Conservation is a good thing. If you don't believe this, close the browser immediately.
In my need to be more green, I quit using paper around the time I finished studying. I tried to email everything that otherwise would get printed, used Notepad to make rough notes, used my PDA's drawing tool to make sketches of ideas and managed to get through without using much stationery.

Now giving up stationery is easy. But as a geek, not buying the latest computer is hard. My computer ran ok. It was too slow for my liking and the wide screen glossy models would call out to me everytime I crossed a computer shop. Some manufacturers have to add an 8% tax on the price of an electronic item because they cannot be recycled and lead to e-waste. Physically this electronic waste adds up to so much junk that would be better off filling landfills. But instead, they circulate back into our lives through the air and water because some unknowing lad in a shanty is boiling the plastic to get to the copper wiring and ends up with lead fumes from the paint lining his lungs.

So I thought about what I could do about the one slow computer, one broken computer and one out of date PDA. I installed ubuntu on the slow one, use the broken one as a stand-by because it has lots of licensed marketing software and the PDA is linked to my wi-fi so I don't have to boot everytime I need to check mail.

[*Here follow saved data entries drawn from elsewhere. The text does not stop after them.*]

Simulation summary

Al<sub>3</sub>FeTiZr (R3m, No. 160) by PBEsol → lowest optical-branch frequency at the BZ center (negative for an imaginary mode) 110.6 1/cm
Sn<sub>3</sub>HfO<sub>8</sub> (Pmmm, No. 47) by PBEsol → Debye characteristic temperature from elastic data 506.7 K
B2 RuV (Pm-3m, No. 221), [111] axis strained by +4.5%, remaining dimensions unchanged by r2SCAN → mean nearest-neighbour distance 2.599 Å, shortest Ru nearest-neighbour distance 2.599 Å, distance from Ru to its farthest first-shell neighbor 2.703 Å
Al7As5Sb2 (I-4m2) by GFN1-xTB (tight binding) → volume 22.7 Å^3/atom
FrK2I2Br (Cm), using the FrRb2I2Br cell parameters by mTASK → calculated band gap E<sub>g</sub> 7.78 eV
VSi (P2<sub>1</sub>3, No. 198) by PBEsol+DMFT → long-time d-shell moment in the paramagnet (maximum over sites) 0.156 μ_B, largest instantaneous d-shell moment m<sub>inst</sub> 1.870 μ_B, quasiparticle mass renormalisation 1.244
antiperovskite SnSr<sub>3</sub>O, -2.4% (001) biaxial strain by HSEsol → volume 25.5 Å^3/atom
Nb3W2 (R-3m) by PET-OMAD-S (machine-learned potential) → E<sub>form</sub> -0.03 eV/atom
Ga<sub>6</sub>CuCdCa<sub>2</sub> (C222, No. 21) by r2SCAN → volume 19.5 Å^3/atom
cobalt monosilicide (Pnma, No. 62) by GFN1-xTB (tight binding) (remark: doubtful: it relaxed to a cell whose proportions differ from the given one's by over 8%; without LO-TO splitting) → top zone-centre optical mode 409 1/cm; vs observed: CoSi (B20 cubic, P213): highest zone-centre phonon = 423.4 cm⁻¹ (single crystal, 40 K, inelastic neutron scattering)
AgRh<sub>2</sub>La<sub>2</sub> (P2/m, No. 10) by PET-MAD-S 1.6 (machine-learned potential) → G<sub>Hill</sub> 19.49 GPa, isotropic Young's modulus in the Voigt–Reuss–Hill (VRH) scheme 53.37 GPa, Voigt-Reuss-Hill Poisson ratio ν<sub>VRH</sub> 0.369, isotropic aggregate V<sub>P</sub> 3.340 km/s, isotropic aggregate V<sub>S</sub> 1.520 km/s, Debye characteristic temperature from elastic data 178.6 K
AlNiCo<sub>2</sub> (P4/mmm, No. 123), under 12 GPa pressure by MACE-MPA-0 (machine-learned potential) (remark: doubtful: it relaxed to a cell whose proportions differ from the given one's by over 8%) → lowest optical-branch frequency at the BZ center (negative for an imaginary mode) 173.6 1/cm
SnSi<sub>3</sub>CGe<sub>3</sub> (Pmm2, No. 25) by LDA → volume 19.2 Å^3/atom
BCT-zinc oxide, uniaxial strain ε = +1.6% along [001] by HSE06 → calculated band gap E<sub>g</sub> 2.38 eV; vs observed: unstrained ZnO (wurtzite, P63mc): band gap = 3.37 eV
Cd2Zn3S2Se3 (R3m), +2% biaxial strain in the (11-20) plane by Stillinger-Weber (force field) → volume 24.1 Å^3/atom
HfSb2 (I4/mcm) by HSE06 (remark: without LO-TO splitting) → top zone-centre optical mode 206 1/cm
tetragonal scheelite bismuth vanadate, uniaxial strain ε = +1% along [001] by LDA → strain energy 0.500 meV/atom, uniaxial stress (tension positive) 1.267 GPa
VW<sub>3</sub>C<sub>2</sub>Si<sub>2</sub> (P3m1, No. 156) by HSE06 → density of states N(E) averaged over approximately E<sub>F</sub> ± 0.2 eV 0.408 states/eV per atom
Cr<sub>3</sub>Sr<sub>2</sub>As<sub>2</sub>O<sub>2</sub> (I-4m2, No. 119), under 4 GPa pressure by r2SCAN → volume 16.1 Å^3/atom
β′-AlNi<sub>2</sub>Ti by PET-OMat-S (machine-learned potential) (remark: without LO-TO splitting) → top zone-centre optical mode 316 1/cm
Co<sub>3</sub>RuY<sub>2</sub> (R-3m, No. 166), using the Sc<sub>2</sub>RuCo<sub>3</sub> cell parameters by PBEsol+DMFT → long-time d-shell moment in the paramagnet (maximum over sites) 0.334 μ_B, largest instantaneous d-shell moment m<sub>inst</sub> 1.492 μ_B, quasiparticle mass renormalisation 1.502
Al<sub>4</sub>CuCo<sub>3</sub> (P4/mmm, No. 123) by PBEsol → density of states N(E) averaged over approximately E<sub>F</sub> ± 0.2 eV 0.390 states/eV per atom, G<sub>Hill</sub> 107.5 GPa, isotropic Young's modulus in the Voigt–Reuss–Hill (VRH) scheme 267.7 GPa, elastic constant C<sub>11</sub> 288.1 GPa, elastic constant C<sub>12</sub> 119.9 GPa, elastic constant C<sub>13</sub> 128.0 GPa
SnMgCl<sub>6</sub> (R-3, No. 148) by PBEsol → lowest optical-branch frequency at the BZ center (negative for an imaginary mode) 84.83 1/cm, ⟨ε<sub>∞</sub>⟩ 3.835, n<sub>∞</sub> (orientational average) 1.958
Pt<sub>7</sub>CoGe<sub>2</sub> (Cm, No. 8) by SevenNet-0 (machine-learned potential) → lowest optical-branch frequency at the BZ center (negative for an imaginary mode) 21.04 1/cm
TiHf<sub>2</sub>S<sub>2</sub>Se<sub>4</sub> (P-3m1, No. 164) by HSE06+D3(BJ) → calculated smallest valence-to-conduction band gap at the same k-point 0.376 eV
Al<sub>2</sub>Mg<sub>2</sub>S<sub>2</sub>Se<sub>3</sub> (P-3m1, No. 164), [1-100] axis strained by -4.5%, remaining dimensions unchanged by GLLB-SC → calculated smallest valence-to-conduction band gap at the same k-point 3.098 eV
Y2CuZn (P4/mmm) by HSE06 → calculated band gap E<sub>g</sub> 0.00 eV
Al<sub>4</sub>N<sub>3</sub>P (I-42m, No. 121) by LDA → CBM effective mass 0.27 m0
Zn<sub>2</sub>NaKSb<sub>2</sub> (P-3m1, No. 164) by SOGGA → E<sub>form</sub> -0.27 eV/atom
MnPt (Pmma) by r2SCAN → volume 14.8 Å^3/atom; vs observed: MnPt (P4/mmm): volume = 14.66 Å³/atom (diffraction)
CuAgAuPd (I-4m2, No. 119) by HSE06 → calculated band gap E<sub>g</sub> 0.00 eV
ordered Sr<sub>0.5</sub>Ca<sub>0.5</sub>O (P4/mmm, No. 123) by HSE06 → calculated smallest valence-to-conduction band gap at the same k-point 4.893 eV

Which is when I started thinking about the non-immediate e-trash that will soon start clogging our unlimited mailboxes. I got Gmail in 2005 and I've already used up 22% and I delete unnecessary emails. So considering I will want to be checking email for the rest of my life, I am running out of space. Yes, Google says the space is increasing, but the rate sure is slowing down. One day Deepak asked me why I prefer Googleware to normal software...why do I have to type out a word document on Google docs or maintain an online notebook on Google Notebook. But it is not just a Google fetish. It just seems clean. There is just ONE copy of that document. Imagine mailing myself the notebook everyday before leaving for work and updating it. That would be outdated even for folks who still use My Briefcase. That one copy stays and changes on a need basis and even though formatting is a clown, it serves some basic purpose. It is almost like the choked arteries of the internet are getting cleared. Soon there is going to be a need to reduce creating trash in the online world and Google is leading the way.

Even with Google Wave, everything is under one tab. Yes, it leads to more communication, but they are building responsible and efficient systems around communication.